Mayor Dan Wolk stated, “I found what has been said very compelling.” He continued, “The issue of poverty and income inequality are major issues, not just in our state and region, but locally.”
Mayor Wolk made it clear that “all the folks are asking for is the card-check neutrality, the ability to organize. We cannot condition this project tonight on requiring the applicant (to negotiate), but we can send a strong signal.”
“It seems very reasonable to me,” he said. “I’m very supportive of the project but I am very cognizant of the concerns that are being brought up about what the workers are going to earn. These are some of the lowest paid jobs in our society – and we as a council need to be cognizant of that.”
The project representative addressed this issue head on. He said, “I think the applicant team has a lot of sensitivity to that issue. I think Ashok (Patel) and his family also pride themselves on their record as an employer.”
He didn’t dispute concerns raised, but said that “they apply to other hotels.” He then got out of the general and to the specifics of the record of Ashok Patel and his company. “He has a long history in this community. None of his employees get paid minimum wage. His lead house cleaner gets paid $13.50. They have a health care plan with Kaiser that their employees are part of.”
“Those are the facts,” he said. “That’s not to take away from anything that the folks from UNITE HERE said.”
He would also add that, on the issue of the ability to organize, Mr. Patel would honor the wishes of his employees, and if they wished to unionize, he would allow them to do so.

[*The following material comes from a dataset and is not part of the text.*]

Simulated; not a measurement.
{"formula": "ScTi2Ni4Ge4", "space_group": "Immm", "property": "optical response and colour of a metal", "method": {"name": "r²SCAN", "program": "dft", "known_error": "In our tests on 21 metals, its reflectance near 633 nm missed the measured one by 4 percentage points in the median, but by 19 to 28 in copper, TiN and AuAl₂, and in an earlier test by 38 in VN."}, "notes": ["The spectrum is that of independent particles, without local fields or spin–orbit coupling. The free electrons' damping isn't calculated, but taken as 0.1 eV. The transitions between bands are smeared by 0.1 eV, and their lifetimes, which would smooth peaks and dips, are left out.", "A reflectance is a flat surface's at normal incidence, and the colour is that of its mirror reflection in daylight. They and ε are means over polarisations. The film is free-standing and has that mean ε, and the sunlight is AM1.5G. The sphere is far smaller than the wavelength, and a value for a range is a mean over photon energy.", "The lowest plasmon is taken as the first energy at which ε₁ rises through zero with an ε₂ under 2, or under 5 if that zero is sharp. The strongest peak of energy loss can lie far higher. Over 8 eV ε₁ often grazes zero, so the plasmon can be many eV wide, and another zero could have counted. Its energy hasn't been tested against measurement."], "structure": {"cell": {"a": 3.78, "b": 6.555, "c": 12.49}, "sites": [["Sc", "2a", 0, 0, 0], ["Ti", "4j", 0.5, 0, 0.3757], ["Ni", "8l", 0, 0.3006, 0.3222], ["Ge", "4h", 0, 0.1913, 0.5], ["Ge", "4i", 0, 0, 0.2198]], "relaxed_in": "r²SCAN", "starting_structure": "a calculated one from the Open Quantum Materials Database"}, "values": {"unscreened_plasma_energy_of_free_electrons_eV": 2.23, "least_unscreened_plasma_energy_over_polarisations_eV": 1.71, "polarisation_of_plasmon_and_onset": "along a", "lowest_plasmon_eV": 17.93, "interband_onset_eV": null, "reflectance_percent": {"450 nm": 51, "550 nm": 56, "633 nm": 53, "650 nm": 52}, "permittivity_at_633_nm": {"ε1": 8.0, "ε2": 24}, "interband_ε2": {"0.5 eV": 37, "0.75 eV": 23, "1 eV": 26, "1.25 eV": 27, "1.5 eV": 28, "2 eV": 24, "3 eV": 15, "5 eV": 9.4}, "colour_CIELAB": {"L*": 79, "a*": -2, "b*": 4, "C*": 4}, "sunlight_absorbed_by_an_opaque_piece_percent": 47, "daylight_through_a_10_nm_film_percent": 19, "width_of_hyperbolic_range_eV": 0.0, "absorption_of_a_small_sphere_in_water_um2_per_um3": {"400 to 700 nm": 13, "700 to 1350 nm": 3.8}, "mean_interband_ε2_from_800_to_2500_nm": 27}, "ground_state": {"method": "r²SCAN", "program": "dft", "energy_above_hull_meV_per_atom": 29, "magnetic_order": "none"}, "notes_on_the_results": {"notes": ["The free electrons' plasma energy is 2.23 eV (2.5 along a, 2.4 along b and 1.7 along c). The plasmon is given for light polarised along a, where the crystal conducts best. That polarisation's ε₁ first rises through zero at 0.33 eV, but with an ε₂ of 62 that is too damped to count as a plasmon. The lowest zero that is sharp, or has little loss, is the plasmon at 17.93 eV.", "Up to 8 eV, the mean ε₂ of the transitions between bands has a local peak of 29 at 1.2 eV. For light polarised along a, the ε₂ of the transitions between bands is already over 1 at 0.3 eV, the lowest energy that is looked at, so no onset is given. A clear window, in which it stays under 1 just above the plasmon, is looked for only where the plasmon lies under 5 eV.", "The absorption of a small sphere of it in water has no strong, clear peak between 0.5 and 5 eV, but rises to 48 μm² per μm³ by 5 eV. The sphere's plasmon needs ε₁ near −3.5 and a small ε₂.", "From 3.73 eV to 5.64 eV, ε₁ is negative for one polarisation and positive for another, and that is the widest of several such stretches. But to count as hyperbolic it has to be larger in size than ε₂ in both, and no such range is 0.05 eV wide. Within that stretch it comes nearest at 4.04 eV, where ε is −1.9 + 12i along a, 2.5 + 10i along b and 0.13 + 10i along c."]}, "run_times": {"this_property": ["r²SCAN single point with independent-particle optics (11 atoms, 432 k-points, 166 bands, k·p interpolation between the k-points): 2.9 min on 4 vCPUs (AMD EPYC)."]}}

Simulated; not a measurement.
{"series": "Adsorption of the compounds MMe3 on bare GaN(10-10)", "what_changes": "the central atom M", "about": "These values are gathered from the members' own records, and the series may have further members that aren't given here. A pair of members is compared in the methods that have both. The methods disagree on it if two put it in opposite orders, each by more than any stated margin, and it's otherwise too close to tell if one is within that margin. Signs are counted likewise. A percentage is null where the mean size is within the margin. Agreement between methods doesn't show that they're right.", "quantities": [{"quantity": "adsorption energy, in eV", "methods_and_checks": ["Plane-wave PAW DFT, with one adsorbate in a periodic slab's cell. A learned potential proposed the poses, r²SCAN+rVV10 relaxed the best, and the other functionals took its lowest structure, which they relaxed again on metals and left as it was elsewhere, so another form may be lower in them. Each value is for the lowest structure found in which the adsorbate stays whole, counted from the clean slab and the free adsorbate, and is negative for binding. A member that reacted in every start has no such value, and is missing. Reactions weren't searched for and no barrier was calculated, so a member with no remark on a lower product may be only metastable too. Members can also differ in their cell, as each one's coverage shows, and unlike surfaces in their slab's thickness and in how fully they're ended."], "members": [{"member": "AlMe3", "note": "1.0 per nm²; Al bonded to the surface's N at 1.89 Å, with 1 Al–C bond much stretched; counted from the monomer, though its vapour can be largely dimers; the search also met a lower product of a reaction, at -3.42 eV in r²SCAN+rVV10; its class is unchecked against measurements; its own record has a doubt", "r²SCAN+rVV10": -2.45, "rev-vdW-DF2": -2.15, "RPBE-D3": -2.1, "HSE06-D3": -2.6, "ωB97M-V": -2.5}, {"member": "GaMe3", "note": "1.0 per nm²; Ga bonded to the surface's N at 2.09 Å; the search also met a lower product of a reaction, at -2.71 eV in r²SCAN+rVV10; its class is unchecked against measurements", "r²SCAN+rVV10": -1.68, "rev-vdW-DF2": -1.36, "RPBE-D3": -1.31, "HSE06-D3": -1.79, "ωB97M-V": -1.75}, {"member": "InMe3", "note": "1.0 per nm²; In bonded to the surface's N at 2.32 Å; the search also met a lower product of a reaction, at -3.51 eV in r²SCAN+rVV10; its class is unchecked against measurements", "r²SCAN+rVV10": -1.82, "rev-vdW-DF2": -1.48, "RPBE-D3": -1.38, "HSE06-D3": -1.92, "ωB97M-V": -1.87}], "agreement": {"margin": 0.05, "all methods": {"on_each_member's_sign": {"agree": 3, "disagree": 0}, "on_each_pair's_order": {"agree": 3, "disagree": 0}}, "rev-vdW-DF2 against r²SCAN+rVV10": {"on_each_member's_sign": {"agree": 3, "disagree": 0}, "on_each_pair's_order": {"agree": 3, "disagree": 0}, "mean_difference": 0.32, "mean_absolute_difference_as_percent_of_the_mean_size": 16.1, "mean_absolute_difference_in_changes_between_members_as_percent_of_their_mean_size": 5.2}, "RPBE-D3 against r²SCAN+rVV10": {"on_each_member's_sign": {"agree": 3, "disagree": 0}, "on_each_pair's_order": {"agree": 3, "disagree": 0}, "mean_difference": 0.387, "mean_absolute_difference_as_percent_of_the_mean_size": 19.5, "mean_absolute_difference_in_changes_between_members_as_percent_of_their_mean_size": 11.7}, "HSE06-D3 against r²SCAN+rVV10": {"on_each_member's_sign": {"agree": 3, "disagree": 0}, "on_each_pair's_order": {"agree": 3, "disagree": 0}, "mean_difference": -0.12, "mean_absolute_difference_as_percent_of_the_mean_size": 6.1, "mean_absolute_difference_in_changes_between_members_as_percent_of_their_mean_size": 6.5}, "ωB97M-V against r²SCAN+rVV10": {"on_each_member's_sign": {"agree": 3, "disagree": 0}, "on_each_pair's_order": {"agree": 3, "disagree": 0}, "mean_difference": -0.0567, "mean_absolute_difference_as_percent_of_the_mean_size": 2.9, "mean_absolute_difference_in_changes_between_members_as_percent_of_their_mean_size": 2.6}}}]}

The council was not necessarily aligned on how to proceed. Councilmember Lee suggested they postpone the vote and deal with mitigation issues on Olive and vote on the project after that.
Robb Davis pushed in the other direction, along with Rochelle Swanson. The mayor pro tem said that we are approving this project. He said that the issues are not about the applicant, but rather about the preexisting conditions.
Both City Manager Dirk Brazil and Planning Director Mike Webb warned the council that their hope to return to this issue in a few weeks may be too aggressive, but in the worst case scenario they may have to defer the second reading by a couple of weeks, not a couple of months.
Robb Davis summed it up: “The reason I want to do it tonight is because I think we all agree that we want to support the project and it’s on the agenda tonight. I want to move past it. I want to do it right and I think we’ve sent a clear message to staff about our expectations about what we need before our second reading.” He added, “There’s no one up here saying it’s a bad project, it’s not even close.”
The vote was unanimous and staff will come back with more recommendations on Richard Blvd. and traffic impacts.